On the Road is a weekday feature spotlighting reader photo submissions.
From the exotic to the familiar, whether you’re traveling or in your own backyard, we would love to see the world through your eyes.
PaulB
This is the second of 3 sets of images of some of the features of Yellowstone National Park. This set includes the Norris Geyser Basin, Mammoth Hot Springs, and the Yellowstone Canyon that gives the park its name.

A couple of elk dining. Elk and buffalo are the easiest animals to spot and photograph, as they are the most plentiful.

The Norris Geyser Basin is a valley packed with multiple geysers, hot springs, mud pits, and colorful water flows. In colder weather, the entire valley can be obscured by the steam rising from the various geothermal features.

I liked the framing of this shot, although I do wish that the steam cloud directly in front had been a bit less.

The Mammoth Hot Springs area somewhat resembles the inside of a colorful cave, and for a similar reason, as the minerals in the heated water have created these amazingly colorful features over a period of centuries.

The various formations in the area are still being created and altered by the flow of the water.

But if the underlying steam and water flow shift away from an area, the area “dies,” with the colors fading over time.

Yellowstone National Park gets its name from the yellow color of the walls of Yellowstone Canyon. The haze in the air in this picture is from wildfire smoke, from fires everywhere around (but, thankfully, not in) the park during the time I was there.

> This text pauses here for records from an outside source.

Relaxed structures from a DFT study of S on C's site in C (Fd-3m)

They can include metastable forms and reference structures, such as a clean host or a free molecule. Learned potentials proposed many of the starting structures, and made any amorphous part.

A periodic cell (C279S), relaxed in r2SCAN:
280
Lattice="0 -7.1195 10.6792 -7.1195 -10.6792 0 10.6792 0 -7.1195" pbc="T T T"
S 3.814 -10.234 -6.674
C 9.349 -1.385 -6.723
C 4.893 -7.528 -5.758
C 6.676 -5.775 -5.781
C 8.455 -4.007 -5.787
C 8.501 -0.423 -5.804
C 3.102 -9.132 -5.572
C 5.79 -6.654 -4.884
C 7.568 -4.89 -4.894
C 5.794 -3.107 -4.896
C 9.347 -3.119 -4.899
C 7.589 -1.325 -4.902
C 2.229 -10.184 -4.842
C 4.012 -8.345 -4.786
C 3.117 -11.109 -3.984
C 1.327 -9.324 -3.97
C 4.892 -9.317 -3.969
C 6.672 -7.557 -3.999
C 4.898 -5.764 -3.991
C 6.681 -3.996 -4.004
C 4.902 -2.22 -4.007
C 8.463 -2.218 -4.007
C 6.686 -0.438 -4.006
C 3.121 -7.492 -3.932
C 2.227 -12.007 -3.107
C 0.441 -10.225 -3.099
C 4.005 -10.221 -3.096
C 2.224 -8.428 -3.082
C 5.789 -8.443 -3.096
C 0.444 -6.672 -3.109
C 7.565 -6.671 -3.114
C 4.006 -6.631 -3.071
C 2.228 -4.889 -3.108
C 5.79 -4.882 -3.11
C 4.01 -3.11 -3.115
C 7.57 -3.108 -3.116
C 5.79 -1.331 -3.116
C 3.115 -12.902 -2.22
C -2.227 -11.121 -2.225
C 1.334 -11.118 -2.216
C 4.894 -11.12 -2.218
C -0.451 -9.341 -2.215
C 3.114 -9.331 -2.207
C 1.332 -7.553 -2.206
C 4.896 -7.549 -2.207
C -0.448 -5.79 -2.227
C 3.12 -5.76 -2.197
C 6.676 -5.779 -2.223
C 1.335 -4.015 -2.233
C 4.899 -3.996 -2.219
C 8.456 -4.001 -2.226
C 3.117 -2.227 -2.23
C 6.678 -2.219 -2.224
C 2.225 -13.793 -1.334
C 0.445 -12.011 -1.33
C 4.004 -12.01 -1.333
C -1.341 -10.233 -1.33
C 2.224 -10.229 -1.325
C 5.785 -10.233 -1.331
C -3.124 -8.456 -1.333
C 0.44 -8.45 -1.325
C 7.565 -8.457 -1.338
C 4.006 -8.446 -1.322
C -1.339 -6.678 -1.334
C 2.225 -6.665 -1.319
C 5.788 -6.669 -1.328
C 0.445 -4.904 -1.338
C 4.011 -4.882 -1.318
C 7.567 -4.892 -1.335
C 2.232 -3.129 -1.34
C 5.787 -3.109 -1.332
C 3.999 -1.334 -1.336
C 8.455 -5.786 -0.451
C -0.446 -4.02 -0.455
C 1.334 -2.258 -0.469
C 3.115 -14.684 -0.449
C 1.335 -12.902 -0.442
C 4.893 -12.9 -0.449
C -4.021 -11.122 -0.444
C -0.448 -11.122 -0.44
C 3.114 -11.121 -0.441
C -2.236 -9.345 -0.442
C 1.333 -9.34 -0.438
C 4.895 -9.341 -0.44
C -4.013 -7.558 -0.444
C -0.451 -7.565 -0.44
C 3.117 -7.558 -0.434
C 6.674 -7.565 -0.448
C -2.229 -5.788 -0.446
C 1.334 -5.784 -0.437
C 4.901 -5.78 -0.436
C 3.12 -4.004 -0.439
C 6.678 -4.001 -0.442
C 4.893 -2.221 -0.442
C 0.449 -13.794 0.448
C 4.003 -13.786 0.436
C -1.338 -12.012 0.448
C 2.224 -12.011 0.447
C 5.783 -12.014 0.444
C -3.129 -10.234 0.447
C 0.443 -10.232 0.449
C 4.005 -10.232 0.447
C -1.343 -8.455 0.448
C 5.787 -8.455 0.445
C -3.12 -6.672 0.447
C 0.442 -6.676 0.449
C 7.564 -6.681 0.434
C -1.336 -4.901 0.443
C 9.346 -4.899 0.439
C 0.447 -3.133 0.436
C 4.006 -3.114 0.45
C 2.212 -1.349 0.438
C 2.226 -8.451 0.451
C -4.91 -8.439 0.453
C 4.01 -6.672 0.453
C 2.228 -4.896 0.45
C 5.793 -4.894 0.451
C 1.343 -14.687 1.339
C -4.01 -12.91 1.336
C -0.444 -12.904 1.337
C 3.115 -12.899 1.335
C -2.233 -11.124 1.336
C 1.334 -11.122 1.336
C 4.894 -11.122 1.334
C -4.024 -9.345 1.334
C -0.45 -9.344 1.336
C 3.117 -9.342 1.337
C 6.676 -9.35 1.329
C -2.233 -7.565 1.336
C 1.334 -7.564 1.338
C 4.902 -7.564 1.338
C 8.449 -7.583 1.302
C -0.448 -5.788 1.336
C 3.118 -5.785 1.339
C 6.689 -5.788 1.339
C 10.237 -5.798 1.315
C 1.335 -4.012 1.336
C 4.9 -4.005 1.339
C -0.442 -2.243 1.322
C -5.779 -11.188 1.4
C 3.993 -15.549 2.198
C -1.33 -13.797 2.227
C 2.227 -13.788 2.229
C -3.122 -12.015 2.225
C 0.444 -12.012 2.224
C 4.005 -12.01 2.225
C -4.909 -10.227 2.24
C -1.341 -10.233 2.224
C 2.226 -10.232 2.225
C 5.786 -10.236 2.222
C -3.126 -8.453 2.226
C 0.443 -8.454 2.225
C 4.01 -8.453 2.226
C 7.568 -8.466 2.212
C -1.339 -6.676 2.226
C 2.227 -6.675 2.227
C 5.797 -6.676 2.227
C 9.35 -6.723 2.174
C 0.444 -4.899 2.225
C 4.01 -4.896 2.227
C 7.589 -4.902 2.232
C 2.221 -3.122 2.229
C -6.686 -12.039 2.251
C 1.382 -16.483 3.135
C -0.433 -14.689 3.118
C 3.117 -14.664 3.128
C -5.791 -12.922 3.133
C -2.226 -12.907 3.114
C 1.335 -12.899 3.116
C 4.893 -12.896 3.117
C -4.012 -11.124 3.122
C -0.449 -11.125 3.111
C 3.117 -11.12 3.114
C 6.673 -11.128 3.112
C 8.448 -9.376 3.095
C -2.232 -9.345 3.112
C 1.335 -9.344 3.112
C 4.902 -9.342 3.113
C -0.447 -7.566 3.113
C 3.119 -7.564 3.114
C 6.692 -7.566 3.112
C -2.226 -5.783 3.115
C 1.335 -5.788 3.115
C 4.903 -5.786 3.115
C -0.445 -4.008 3.115
C 3.116 -4.008 3.116
C -1.325 -15.577 4.005
C -3.115 -13.797 4.004
C 0.443 -13.786 4.008
C 4.006 -13.775 4.015
C -4.9 -12.017 4.011
C -1.339 -12.016 4
C 2.226 -12.008 4.004
C 5.786 -12.01 4.005
C -3.12 -10.234 4.006
C 0.444 -10.236 3.998
C 4.01 -10.23 4.002
C 7.564 -10.244 3.997
C -1.339 -8.456 4
C 2.228 -8.455 4
C 5.798 -8.451 4.002
C 0.445 -6.677 4.002
C 4.012 -6.675 4.003
C 7.593 -6.674 4.005
C -1.335 -4.895 4.003
C 2.226 -4.899 4.005
C 0.444 -3.124 4.014
C 2.229 -15.523 4.053
C -0.429 -16.462 4.897
C -2.221 -14.688 4.893
C 1.328 -14.652 4.914
C -4.006 -12.907 4.895
C -0.449 -12.906 4.888
C 3.116 -12.887 4.905
C -2.23 -11.129 4.887
C 1.335 -11.124 4.888
C 4.9 -11.116 4.895
C -4.005 -9.34 4.9
C -0.447 -9.35 4.884
C 3.12 -9.343 4.889
C 6.689 -9.338 4.89
C -2.226 -7.565 4.891
C 1.336 -7.568 4.888
C 4.905 -7.564 4.891
C -0.445 -5.786 4.891
C 3.119 -5.788 4.891
C 1.334 -4.011 4.897
C -3.113 -15.577 5.782
C 0.447 -15.563 5.797
C -4.896 -13.796 5.783
C -1.337 -13.797 5.783
C 2.226 -13.764 5.809
C -3.118 -12.018 5.782
C 0.443 -12.021 5.773
C 4.01 -12 5.79
C -1.338 -10.245 5.77
C 2.229 -10.235 5.776
C 0.445 -8.462 5.771
C 4.013 -8.454 5.778
C -1.335 -6.678 5.777
C 2.228 -6.678 5.777
C 5.795 -6.673 5.782
C 0.445 -4.899 5.782
C -0.447 -11.148 6.648
C -2.221 -16.464 6.673
C -4.006 -14.686 6.671
C -0.447 -14.681 6.68
C -2.229 -12.912 6.67
C 1.334 -12.893 6.682
C -4.007 -11.127 6.673
C 3.118 -11.118 6.676
C -2.226 -9.356 6.658
C 1.337 -9.356 6.655
C -0.445 -7.576 6.657
C 3.121 -7.568 6.663
C 1.335 -5.79 6.666
C 0.444 -10.275 7.521
C -1.334 -8.481 7.533
C 2.232 -8.463 7.544
C 0.447 -6.687 7.545
C -3.115 -17.355 7.559
C -4.899 -15.574 7.557
C -1.338 -15.573 7.568
C -3.119 -13.798 7.563
C -1.338 -12.028 7.553
C -3.115 -10.242 7.557
C -4.01 -16.466 8.446
C -5.792 -14.668 8.436
C -2.228 -11.142 8.443
C -0.439 -9.415 8.383
C 1.335 -7.59 8.418
C -2.231 -14.686 8.456
C -4.009 -12.906 8.452
C 0.453 -8.562 9.236
C -4.908 -17.362 9.328
C -4.901 -13.789 9.342
C -3.119 -12.021 9.34
C -1.335 -10.265 9.318
C -0.458 -7.775 10.023
C -5.78 -16.399 10.169

A periodic cell (C279S, charge -1, atomic moments summing to 0.5 μB), relaxed in r2SCAN:
280
Lattice="0 -7.1195 10.6792 -7.1195 -10.6792 0 10.6792 0 -7.1195" pbc="T T T"
S 3.747 -10.235 -6.676
C 9.341 -1.39 -6.729
C 4.893 -7.534 -5.761
C 6.677 -5.777 -5.781
C 8.456 -4.006 -5.788
C 8.496 -0.422 -5.806
C 3.073 -9.13 -5.572
C 5.788 -6.657 -4.886
C 7.568 -4.891 -4.895
C 5.793 -3.107 -4.897
C 9.349 -3.115 -4.903
C 7.586 -1.325 -4.903
C 2.221 -10.18 -4.841
C 4.005 -8.354 -4.795
C 3.12 -11.103 -3.995
C 1.317 -9.323 -3.966
C 4.891 -9.321 -3.977
C 6.673 -7.559 -4.001
C 4.897 -5.766 -3.992
C 6.681 -3.996 -4.005
C 4.901 -2.221 -4.006
C 8.464 -2.217 -4.011
C 6.685 -0.439 -4.006
C 3.119 -7.496 -3.937
C 2.229 -12.005 -3.113
C 0.439 -10.224 -3.099
C 4.005 -10.221 -3.102
C 2.22 -8.428 -3.083
C 5.786 -8.446 -3.101
C 0.443 -6.671 -3.11
C 7.565 -6.672 -3.115
C 4.003 -6.634 -3.075
C 2.227 -4.888 -3.107
C 5.79 -4.883 -3.111
C 4.01 -3.11 -3.114
C 7.572 -3.108 -3.117
C 5.791 -1.331 -3.117
C 3.116 -12.901 -2.224
C -2.224 -11.122 -2.225
C 1.335 -11.118 -2.219
C 4.893 -11.12 -2.221
C -0.452 -9.342 -2.214
C 3.113 -9.331 -2.211
C 1.331 -7.553 -2.206
C 4.893 -7.55 -2.211
C -0.448 -5.79 -2.227
C 3.119 -5.761 -2.199
C 6.676 -5.78 -2.223
C 1.335 -4.013 -2.232
C 4.9 -3.997 -2.22
C 8.457 -4.002 -2.226
C 3.117 -2.226 -2.228
C 6.68 -2.22 -2.225
C 2.227 -13.793 -1.335
C 0.448 -12.012 -1.331
C 4.004 -12.011 -1.335
C -1.34 -10.232 -1.329
C 2.224 -10.229 -1.328
C 5.783 -10.233 -1.333
C -3.121 -8.455 -1.334
C 0.441 -8.45 -1.325
C 7.563 -8.457 -1.34
C 4.004 -8.447 -1.325
C -1.339 -6.677 -1.334
C 2.225 -6.664 -1.319
C 5.785 -6.67 -1.331
C 0.444 -4.902 -1.338
C 4.01 -4.882 -1.319
C 7.569 -4.893 -1.336
C 2.231 -3.126 -1.339
C 5.79 -3.11 -1.332
C 4.002 -1.334 -1.335
C 6.671 -7.565 -0.451
C -0.446 -4.017 -0.455
C 1.335 -2.253 -0.466
C 3.115 -14.687 -0.446
C 1.337 -12.904 -0.442
C 4.892 -12.902 -0.448
C -4.013 -11.123 -0.444
C -0.446 -11.123 -0.442
C 3.114 -11.122 -0.442
C -2.232 -9.344 -0.442
C 1.333 -9.341 -0.438
C 4.893 -9.342 -0.442
C -4.007 -7.556 -0.44
C -0.449 -7.564 -0.44
C 3.116 -7.558 -0.435
C -2.227 -5.786 -0.445
C 1.334 -5.783 -0.438
C 4.9 -5.781 -0.437
C 8.456 -5.788 -0.449
C 3.12 -4.003 -0.438
C 6.68 -4.004 -0.442
C 4.896 -2.222 -0.443
C 0.451 -13.797 0.449
C 4.004 -13.79 0.439
C -1.335 -12.014 0.448
C 2.225 -12.014 0.448
C 5.782 -12.016 0.443
C -3.125 -10.234 0.447
C 0.443 -10.233 0.448
C 4.004 -10.234 0.446
C -1.34 -8.454 0.448
C 2.225 -8.452 0.45
C 5.784 -8.457 0.443
C -4.898 -8.443 0.45
C -3.115 -6.67 0.446
C 0.443 -6.675 0.449
C 7.561 -6.684 0.431
C -1.335 -4.899 0.441
C 2.228 -4.895 0.45
C 9.349 -4.904 0.444
C 0.447 -3.128 0.434
C 4.011 -3.117 0.45
C 2.225 -1.347 0.441
C 4.009 -6.672 0.452
C 5.794 -4.896 0.451
C 1.343 -14.69 1.341
C -4.003 -12.912 1.332
C -0.442 -12.906 1.337
C 3.115 -12.904 1.338
C -2.229 -11.125 1.336
C 1.335 -11.123 1.336
C 4.893 -11.125 1.334
C 6.671 -9.351 1.329
C -4.015 -9.345 1.334
C -0.449 -9.344 1.336
C 3.116 -9.343 1.336
C -2.229 -7.564 1.336
C 1.334 -7.564 1.338
C 4.9 -7.565 1.337
C 8.438 -7.587 1.297
C -0.446 -5.786 1.335
C 3.118 -5.784 1.339
C 6.687 -5.79 1.338
C 10.24 -5.806 1.325
C 1.336 -4.01 1.334
C 4.902 -4.008 1.337
C -0.439 -2.235 1.315
C -5.742 -11.185 1.39
C 4.002 -15.564 2.214
C -1.329 -13.799 2.226
C 2.229 -13.794 2.232
C -6.676 -12.026 2.235
C -3.118 -12.016 2.225
C 0.446 -12.014 2.225
C 4.004 -12.013 2.226
C -4.898 -10.23 2.235
C -1.338 -10.235 2.224
C 2.226 -10.233 2.225
C 5.783 -10.239 2.222
C -3.123 -8.453 2.225
C 0.444 -8.455 2.225
C 4.008 -8.454 2.225
C 7.562 -8.469 2.21
C -1.337 -6.676 2.225
C 2.227 -6.676 2.226
C 5.796 -6.678 2.226
C 9.342 -6.73 2.172
C 0.446 -4.897 2.224
C 4.01 -4.897 2.227
C 7.585 -4.904 2.233
C 2.224 -3.12 2.227
C 1.376 -16.487 3.137
C -0.435 -14.689 3.117
C 3.119 -14.674 3.135
C -5.789 -12.917 3.127
C -2.225 -12.907 3.113
C 1.335 -12.901 3.117
C 4.892 -12.901 3.118
C -4.008 -11.121 3.121
C -0.448 -11.126 3.111
C 3.116 -11.122 3.115
C 6.669 -11.132 3.113
C 8.438 -9.383 3.094
C -2.23 -9.344 3.113
C 1.335 -9.345 3.112
C 4.9 -9.344 3.113
C -0.446 -7.566 3.113
C 3.118 -7.565 3.114
C 6.689 -7.567 3.112
C -2.224 -5.783 3.115
C 1.335 -5.787 3.114
C 4.903 -5.787 3.115
C -0.444 -4.005 3.112
C 3.116 -4.008 3.115
C -1.326 -15.577 4.005
C -3.115 -13.797 4.003
C 0.439 -13.784 4.01
C 4.005 -13.781 4.017
C -4.898 -12.015 4.008
C -1.341 -12.014 4.001
C 2.226 -12.01 4.005
C 5.783 -12.014 4.005
C -3.118 -10.233 4.006
C 0.444 -10.237 3.999
C 4.009 -10.232 4.003
C 7.559 -10.248 3.995
C -1.338 -8.456 4
C 2.228 -8.455 4.001
C 5.795 -8.454 4.002
C 0.445 -6.677 4.002
C 4.011 -6.676 4.003
C 7.586 -6.675 4.005
C -1.333 -4.894 4.003
C 2.226 -4.898 4.004
C 0.446 -3.122 4.01
C 2.221 -15.521 4.057
C -0.432 -16.462 4.896
C -2.223 -14.687 4.892
C 1.317 -14.647 4.914
C -4.008 -12.906 4.894
C -0.453 -12.904 4.887
C 3.114 -12.89 4.905
C -2.23 -11.127 4.888
C 1.334 -11.125 4.889
C 4.898 -11.118 4.896
C -4.006 -9.341 4.897
C -0.446 -9.35 4.885
C 3.119 -9.344 4.89
C 6.686 -9.34 4.89
C -2.226 -7.565 4.89
C 1.336 -7.567 4.889
C 4.903 -7.564 4.891
C -0.445 -5.787 4.891
C 3.118 -5.787 4.892
C 1.334 -4.01 4.896
C -3.113 -15.577 5.782
C 0.441 -15.561 5.798
C -4.896 -13.797 5.783
C -1.339 -13.796 5.783
C 2.221 -13.765 5.809
C -3.118 -12.018 5.782
C 0.441 -12.021 5.773
C 4.008 -12.003 5.791
C -1.338 -10.245 5.771
C 2.228 -10.235 5.777
C 0.445 -8.462 5.773
C 4.012 -8.454 5.779
C -1.335 -6.679 5.778
C 2.227 -6.678 5.779
C 5.794 -6.673 5.782
C 0.446 -4.9 5.783
C -0.447 -11.146 6.65
C -2.221 -16.465 6.672
C -4.007 -14.688 6.672
C -0.45 -14.681 6.68
C -2.23 -12.912 6.67
C 1.332 -12.892 6.682
C -4.008 -11.127 6.671
C 3.117 -11.117 6.677
C -2.229 -9.357 6.658
C 1.336 -9.355 6.658
C -0.446 -7.577 6.66
C 3.12 -7.568 6.666
C 1.335 -5.791 6.668
C 0.442 -10.271 7.524
C -1.339 -8.482 7.533
C 2.231 -8.461 7.548
C -3.111 -17.356 7.559
C -4.898 -15.576 7.56
C -1.339 -15.573 7.568
C -3.12 -13.799 7.564
C -1.339 -12.028 7.553
C -3.117 -10.243 7.557
C 0.447 -6.689 7.55
C -4.006 -16.47 8.446
C -5.791 -14.674 8.442
C -2.23 -11.142 8.442
C -0.441 -9.411 8.387
C 1.334 -7.588 8.425
C -2.23 -14.686 8.456
C -4.01 -12.908 8.454
C 0.446 -8.555 9.245
C -4.897 -17.358 9.333
C -4.9 -13.793 9.344
C -3.119 -12.022 9.34
C -1.34 -10.265 9.318
C -0.486 -7.78 10.022
C -5.744 -16.405 10.179

A periodic cell (C279S, charge +1, atomic moments summing to 0.5 μB), relaxed in r2SCAN:
280
Lattice="0 -7.1195 10.6792 -7.1195 -10.6792 0 10.6792 0 -7.1195" pbc="T T T"
S 3.931 -10.231 -6.678
C 9.335 -1.374 -6.695
C 4.895 -7.538 -5.772
C 6.677 -5.777 -5.783
C 8.454 -4.009 -5.786
C 8.472 -0.436 -5.793
C 3.071 -9.194 -5.633
C 2.215 -10.214 -4.855
C 5.79 -6.661 -4.888
C 7.566 -4.893 -4.893
C 5.79 -3.11 -4.895
C 9.344 -3.121 -4.895
C 7.575 -1.331 -4.897
C 4.011 -8.386 -4.826
C 3.116 -11.12 -3.985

One of the canyon waterfalls.
There go two miscreants
I’m enjoying these pictures; the only time I was in Yellowstone was in 1968, with my family, and hardly any pictures survived.
eclare
What an amazing landscape! Thank you for sharing.
JeanneT
Amazing place and pics: thank you!
Ten Bears
And the biggest …
Betty
What a spectacle!
stinger
Wonderful pictures!
Laura Too
Great way to wake up, thanks!
mvr
Thank you PaulB! It looks like you hiked into the Canyon of the Yellowstone, which I have always meant to do and never done.
I like the Mammoth pictures. Those calcified formations are really cool and change quite a bit over time as the water flows change.
I notice we were there at the same time in 2017. The haze from the fires was pretty heavy at that time and gave the light a kind of eerie cast. I’m afraid that is going to be the new normal.
JoyceCB
Great memories, PaulB! I was there as a child nearly sixty years ago. In those days we didn’t look for elk or buffalo, they were almost non-existent inside the park. We stopped for bears. Anytime you saw a car stopped at the side of the road up ahead you kept your eyes peeled for a bear. Grizzlies I think, but my memory may be off. It was a wonderful place.
Mary G
Thanks so much. Such fascinating geology. Now I want to soak in a hot spring.
snoey
@Mary G: Boiling river just below Mammoth where it flows (a few hundred yards) into the Gardner river. Park where the Gardner crosses the highway and walk back upstream. There is a cascade of various temperature pools – natural jacuzzi effect.
Family has a place in Gardiner and my sister used to be a ranger there, so I get to be there regularly.
For me, seeing other people, especially kids, getting what the park is about is one of the best things about it now.
S. Cerevisiae
Yellowstone is such a fascinating place, I was lucky enough to see Steamboat Geyser go off in 2005 although it’s erupting much more frequently the last few years.
J R in WV
Yellowstone is almost like being on a different planet, it’s so strange, so alien. We parked at a small feature, came back to the car and saw steam rising from a drainage gate right under the car. Glad it was a rental.
Amazing place. I knelt on one of the board walks in a major basin and laid my hand on the hard bare earth, it was as hot as a griddle, it was disturbing to feel that close to the molten parts of the earth! Thanks for sharing those great photos.
PaulB
If by “hike into” you mean following the path down to the platform that overlooks the top of the waterfall, then yes. I do recommend it, since that platform is literally right on top of the falls, so you get not only a better view of the canyon but you also get to see the water traveling over the edge and falling into the canyon below, accompanied by a thunderous roar.
My legs protested the climb back out again but it was just a matter of taking it slowly. I think it took about 45 minutes to return to the top of the canyon but my memory is a bit fuzzy now.
On a prior trip, I had taken the “fire escape” style steps on one wall of the canyon almost all the way down to the base of the canyon. I wasn’t brave enough, or in shape enough, to risk them on this trip. Maybe next time, now that I’ve lost weight and have gotten much more fit.
Definitely. It made for some interesting sunrises and sunsets but was also very frustrating at times, particularly when trying to take a picture from any kind of distance. I said in a comment on the prior thread that a side trip to the Grand Tetons was a total bust, as the haze was so thick that I literally could not see the mountains from the various overlooks.
mvr
@PaulB: Thanks for the info about where you’ve been in the Canyon. I think there is a trail down into the Canyon from another location, but I can’t now find it on a map. I’m getting old and likely conflating memories.